Review: Miranda’s Victim


I think we’ve all heard it in a film or on TV. For sure, we don’t want to be the one to whom it’s directed: “You have the right to remain silent. Anything you say can be used against you in court. You have the right to talk to a lawyer …”

As you know, this is called the Miranda warning (or Miranda rights) and it stems from the Fifth Amendment right against compelled self-incrimination. But who was Miranda and what was the crime?
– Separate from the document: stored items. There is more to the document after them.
{"formula": "barium selenide", "sg": "Fm-3m", "xc": "ML-r²SCAN", "mean linear thermal expansion at 300 K [ppm/K]": 13.3}
{"formula": "Sn3Si2S6", "sg": "R-3c", "xc": "ML-HSE", "formation energy [eV/atom]": -0.48}
{"formula": "Cu2MgSiTeSe3", "sg": "Cm", "case": "Cu interstitial migration, ion charge: 1, path: the easiest", "xc": "ML-HSE06 on a learned potential's paths", "migration barrier [eV]": 0.20}
{"formula": "mercury barium selenide HgBaSe2", "sg": "P-4m2", "case": "temperature: 300", "xc": "ML-r2SCAN+rVV10", "mean lattice thermal conductivity with one isotope of each element at 300 K by the Boltzmann equation in r2SCAN [W/(m K)]": 0.61}
{"formula": "cesium platinum gallium sulfide Cs6PtGa4S10", "sg": "Immm", "case": "T = 300 K", "xc": "ML-r2SCAN+rVV10", "isotopically pure lattice thermal conductivity [W/(m K)]": 0.58}
{"formula": "Sn-Cu-Ga compound Sn3Cu4Ga4", "sg": "Immm", "xc": "ML-r²SCAN", "phonon-limited resistivity at 300 K [μΩ cm]": 14.6}
{"formula": "CaNi4Au8", "sg": "I4/mmm", "case": "Au migration by the vacancy mechanism, path: the easiest", "xc": "ML-r2SCAN on a learned potential's paths", "migration barrier [eV]": 0.64}
{"formula": "scandium vanadate", "sg": "I41/amd", "case": "Ta substituting for vanadium", "xc": "an ML model of the study of a defect (r2SCAN, against HSE06's band edges)", "remark": "further charges may be stable", "defect's formation energy in mid-gap, under the growth that favours it [eV]": 1.31}
{"formula": "amorphous Ta68B27Sc5 oxide", "xc": "ML-r2SCAN+rVV10", "remark": "a learned potential made the glass", "density [g/cm³]": 6.26}
{"formula": "Ca-Y-Mg compound CaYMg2", "sg": "Fm-3m", "case": "(100) surface plane", "xc": "ML-r²SCAN", "surface energy [J/m2]": 0.86}
{"formula": "Mg-Ir-Ni compound Mg5Ir2Ni", "sg": "I4/mcm", "case": "(102) surface plane", "xc": "ML-r²SCAN", "work function [eV]": 3.77}
{"formula": "ordered ZnSiAs1.5P0.5", "sg": "C2", "case": "missing P atom, in the growth environment that most promotes this defect", "xc": "ML-r2SCAN with HSE06 band edges", "remark": "further charges may be stable", "formation energy with Fermi level in mid gap [eV]": 2.33}
{"formula": "ordered Hg0.2Zn0.8Se", "sg": "R3m", "case": "Se interstitial migration, path: the easiest", "xc": "ML-r2SCAN on a learned potential's paths", "migration barrier [eV]": 0.26}
{"formula": "ordered W0.5Mo0.5O3", "sg": "P21", "xc": "ML-r2SCAN+U", "estimated band gap [eV]": 2.21}
{"formula": "Hf-Zn-Ga compound Hf2Zn3Ga3", "sg": "Pmmm", "case": "(110) surface plane", "xc": "ML-r²SCAN", "surface energy [J/m2]": 1.66}
{"formula": "Fr6TeSeF2", "sg": "R3m", "xc": "ML-r2SCAN+rVV10", "hole mass [m_e]": 4.0}
{"formula": "Ir(Ti) alloy at 700 K", "xc": "ML-r²SCAN", "free energy of segregation to grain boundaries [eV]": -0.20}
{"formula": "monoclinic B4C (010)/cubic BaO (100) heterostructure", "xc": "ML-r2SCAN+rVV10 with HSE06 band edges", "valence offset (film less substrate) [eV]": 1.26}
{"formula": "Ca3WO5Cl2", "sg": "R32", "xc": "ML-r²SCAN", "static dielectric constant": 10.6}
{"formula": "ZrTa2Zn", "sg": "F-43m", "case": "(110) surface", "xc": "ML-r²SCAN", "adsorption energy of H by r2SCAN [eV]": -1.12}
{"formula": "TaRh3 on top of β-Ga2O3 (001)", "xc": "ML-r2SCAN with HSE06 band edges", "remark": "this method failed a lab check", "electron barrier [eV]": 0.52}
{"formula": "amorphous Hf62Si20Ta18 oxide", "xc": "ML-r2SCAN+rVV10", "remark": "a learned potential made the glass", "density [g/cm³]": 7.64}
{"formula": "aluminum zirconium niobium oxide AlZrNbO6", "sg": "P3", "xc": "ML-r²SCAN", "shear modulus [GPa]": 96}
{"formula": "Li on top of β-Ga2O3 (100)", "xc": "ML-r2SCAN with HSE06 band edges", "remark": "this method failed a lab check", "electron barrier [eV]": -0.19}
{"formula": "MoSe2 monolayer on a ZrTe2 electrode", "xc": "ML-r2SCAN+rVV10", "unrelaxed work of separation [J/m²]": 0.27}
{"formula": "amorphous tantalum hafnium niobium oxide (Nb/(Ta+Hf+Nb) = 0.19, Hf/(Ta+Hf+Nb) = 0.18)", "xc": "ML-r2SCAN+rVV10", "remark": "a learned potential made the glass", "formation energy [eV/atom]": -3.10}
{"formula": "Ga5Mo4", "sg": "Ibam", "xc": "ML-r²SCAN", "formation energy [eV/atom]": -0.06}
{"formula": "Sb2Te3 monolayer on an As (0001) electrode", "xc": "ML-r2SCAN+rVV10", "unrelaxed work of separation [J/m²]": 0.29}
{"formula": "lithium thorium oxide LiThO2", "sg": "R3m", "case": "H interstitial defect", "xc": "ML-DD-RSH-CAM", "remark": "further charges may be stable", "transition level above valence band (+1/0) [eV]": 1.18}
{"formula": "WSSe monolayer (Se side down) on a Fe (110) electrode", "xc": "ML-r2SCAN+rVV10", "unrelaxed work of separation [J/m²]": 1.19}
{"formula": "thallium silver scandium fluoride TlAg2ScF6", "sg": "R-3", "xc": "ML-r2SCAN0", "estimated band gap [eV]": 5.59}
{"formula": "amorphous Se-As-Te (37 at.% As and 13 at.% Te, balance Se)", "xc": "ML-r2SCAN+D3", "remark": "a learned potential made the glass", "formation energy [eV/atom]": 0.01}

“Miranda’s Victim” is the story behind the required recitation of the Miranda rights. The film, supported by an outstanding cast and obviously talented director, starts out following a lone car on a desolate, dark, desert road. Headlights are about all we see. Then, in a flashback we see the sequence of events earlier in the day. A mother is dropping her teenage daughter, Patricia “Trish” Weir, off at work at a movie theater. She makes sure the top button of Trish’s blouse is buttoned up and waves to her shy and obviously over-protected daughter as she leaves for her job at the theater. The year is 1963 and the theater is featuring “To Kill a Mockingbird.”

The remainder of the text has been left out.